I saw John Carpenter’s The Thing for the first time a last year, and became kind of obsessed with it. Since then, I’ve been renting other John Carpenter movies, but I haven’t liked anything I’ve seen nearly as much. I just saw Halloween, which is supposed to be one of his best, and…eh. It was certainly okay, but I’m not exactly sure why it’s supposed to be so special. Maybe it’s because so many of its tropes (the final surviving girl, the killer in the mask, slaying the villain and having him come back over and over) have become cliches — but were any of them really such great ideas in the first place? The way the teenagers keep getting killed whenever they express sexual desire is pretty entertaining, and Carpenter’s eerie synth score is creepy. The camera movement is very fluid, and the perspective-of-the-killer shots are fun — especially in the opening scenes where Michael puts on the mask and you see through his restricted vision. But the psychologist nattering on about how ultimately bad, bad, bad Michael Myers is just kind of tedious, and the movie’s efforts to turn a serial killer into some sort of primal force of eldritch evil seem overblown and dumb. I guess that’s really where the film loses me; if you’re going to have a supernatural villain, have a supernatural villain. If you’re going to have it be a bad guy, have it be a bad guy and expend some effort on making him seem actually dangerous. As it is, Myers inability to kill Curtis just seems like incompetence — he keeps missing her with the knife, and she then beats the crap out of him over and over. The only thing that makes him at all credible as a threat is that he keeps getting these totally un-earned do-overs, coming back from the dead for no apparent reason. It’s like the movie couldn’t come up with a really dangerous threat, so has to fall back on special pleading. (Texas Chainsaw Massacre does a much better job having villains who are really scary but vulnerable. The murder scenes also manage to be a lot more shocking and visceral.)
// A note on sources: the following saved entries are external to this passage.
| formula | symmetry | case | theory | remark | result |
|---|---|---|---|---|---|
| BBr$_{3}$ | P6$_{3}$/m | - | ML-r2SCAN+rVV10 | without LO-TO splitting | highest phonon wavenumber at q = 0 (without LO–TO splitting) 829 cm^-1 |
| BaAs3 | C2/m | (20-1) surface | ML-r2SCAN | - | surface formation energy 0.5 J/m^2 |
| amorphous In$_{0.52}$Sn$_{0.29}$Zn$_{0.1}$Ga$_{0.09}$O$_{1.595}$ | - | - | ML-r2SCAN+rVV10 | a learned potential made the glass | gravimetric density 6.6 g/cm3 |
| ordered Sr$_{0.5}$Ca$_{2.5}$Zn$_{2}$ | P4/mmm | - | ML-r2SCAN | - | ΔH$_{f}$ -0.2 eV atom⁻¹ |
| Ca | Im$\bar{3}$m | dilute solid solution of iron | ML-r2SCAN | - | dissolution energy from the elemental solute 1.3 eV |
| AcWN3 | Pna21 | - | ML-HSE06 | - | ΔH$_{f}$ -1.0 eV atom⁻¹ |
| Mg$_{2}$Fe$_{3}$Ti | I4 | - | ML-r2SCAN | - | B$_{0}$ 84 GPa |
| InSiS$_{3}$ | I4/mcm | - | ML-r2SCAN+rVV10 | - | electron band mass 0.5 mₑ |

I also finally saw the Japanese horror classic Ring-U recently — and that was a whole lot more satisfying. The evil is more clearly occult, and while it’s not exactly what you’d call coherent, it does have a poetic consistency. The plot involves a video; once you see it, you have one week to live. The tension created by the time limit, and the character’s desperate efforts to find out what’s going on, are much more suspenseful than the random, sudden violence in Halloween — where the viewers know that something bad is going to happen, but the victims generally don’t. The mix of eldritch magic and modern technology is very well done, and the pacing is perfect — we don’t see how the curse works until the very end of the movie, and the payoff is suitably bizarre and eerie. Halloween also doesn’t have anything anywhere near as weird as the scene where the Ringu heroine stands up to her waist in water at the bottom of a well caressing a child’s skeleton. You’ve gotta love that.
I went on the same little tangent after I first saw Carpenter’s The Thing–watched quite a few of his flicks, didn’t much like them. Then went back and watched The Thing again, liked it even more. For whatever reason, whether it’s the All Star cast of B-Movie and character actors, that flick is just magic. The rest of carpenter? Not so much.